• What needs to be done: Each line that includes the word "biaxial" should be copied from the records.

(Information Opens)

First-principles data

When HfV$_{3}$C$_{2}$N$_{2}$ [Pmmm] is calculated with HSE12, the calculated band gap is 0.00 eV.
When MgZnY4Sc2N2 [I4/mmm] is calculated with HSE12s, the calculated band gap is 0.00 eV.
When CaLuSeS [R3m] is calculated with TM (remark: doubtful: the cell isn't fully relaxed), the calculated band gap is 0.00 eV.
When Ba2Zn2AsSbF2 [P4mm] is calculated with r2SCAN (remark: doubtful: the gap is so narrow that the bands may be crossed or inverted), the calculated band gap is 0.13 eV.
When Li$_{2}$SnGeSe$_{3}$S [Cm] (-0.8% biaxial strain in the (100) plane) is calculated with PBE0, the calculated band gap is 2.91 eV.
When Nb$_{5}$Mo$_{3}$ [P4/mmm] (-1% biaxial strain in the (100) plane) is calculated with OFR2, the calculated band gap is 0.00 eV.
When InAl$_{3}$Sb$_{4}$ [P$\bar{4}$3m] (at 3 GPa) is calculated with HSE06, the calculated band gap is 1.48 eV.
When Al$_{6}$PAs$_{4}$Sb [P3m1] (on the lattice of Ga6PAs4Sb) is calculated with HISS, the calculated band gap is 1.42 eV.
We ran HSE06 on Hg$_{2}$GaAl [C2/m] (on the lattice of Zn2GaAl) and found that its calculated band gap is 0.00 eV.
We ran HSE06 on LuAsO4 [P4/nbm] and found that its calculated band gap is 5.41 eV.
We ran PBEsol on CaC$_{2}$-II and found that its calculated band gap is 1.73 eV.
When TiSiC$_{2}$ [P$\bar{4}$m2] is calculated with TASK, the calculated band gap is 1.26 eV.
When RbIO3 [Pmn21] is calculated with PBE0-1/3+SOC, the calculated band gap is 5.46 eV. When RbIO3 (R3m) is measured, the optical gap is 4.0 eV (at an unstated temperature).
We ran HSE12s on LiTaPtCd [F$\bar{4}$3m] and found that its calculated band gap is 1.27 eV.
We ran DD-RSH-CAM on RbTaSI$_{3}$Cl [P1] and found that its calculated band gap is 2.85 eV.
When YNi$_{3}$Zn$_{2}$ [P6/mmm] (on the lattice of YNi3Cu2) is calculated with HISS, the calculated band gap is 0.00 eV.
When BaTaNbO$_{6}$ [Cm] (-0.75% uniaxial strain along [001]) is calculated with HSE06, the calculated band gap is 5.15 eV.
When TaPd2 [Immm] (-0.75% uniaxial strain along [001]) is calculated with r2SCAN, the calculated band gap is 0.00 eV.
When RhPd$_{2}$Sn [P4/mmm] (on the lattice of RhNi2Sn) is calculated with HSEsol, the calculated band gap is 0.00 eV.
We ran HISS on LiCuGa$_{2}$Se$_{4}$ [I$\bar{4}$] (+0.75% uniaxial strain along [110]) and found that its calculated band gap is 2.55 eV.
We ran HSE06 on NbW$_{4}$Mo [C2/m] (at 2 GPa) and found that its calculated band gap is 0.00 eV.
We ran HSE06 on PbSnSSe [R3m] (+2.4% biaxial strain in the (0001) plane) (remark: doubtful: the cells may differ in a second way, such as a distortion that only some of them made, so their differences needn't come from the stated change) and found that its calculated band gap is 0.25 eV.
When SrPbO$_{3}$ [C2/m] is calculated with EV93, the calculated band gap is 1.20 eV. Experimentally, SrPbO3 (Pnma) has a band gap of 1.76 eV (optical).
When Cs$_{2}$NiPdCoS$_{4}$ [C2/m] is calculated with HSE06, the calculated band gap is 2.25 eV.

(Information Closes)

• Exercise output:
When Li$_{2}$SnGeSe$_{3}$S [Cm] (-0.8% biaxial strain in the (100) plane) is calculated with PBE0, the calculated band gap is 2.91 eV.
When Nb$_{5}$Mo$_{3}$ [P4/mmm] (-1% biaxial strain in the (100) plane) is calculated with OFR2, the calculated band gap is 0.00 eV.
We ran HSE06 on PbSnSSe [R3m] (+2.4% biaxial strain in the (0001) plane) (remark: doubtful: the cells may differ in a second way, such as a distortion that only some of them made, so their differences needn't come from the stated change) and found that its calculated band gap is 0.25 eV.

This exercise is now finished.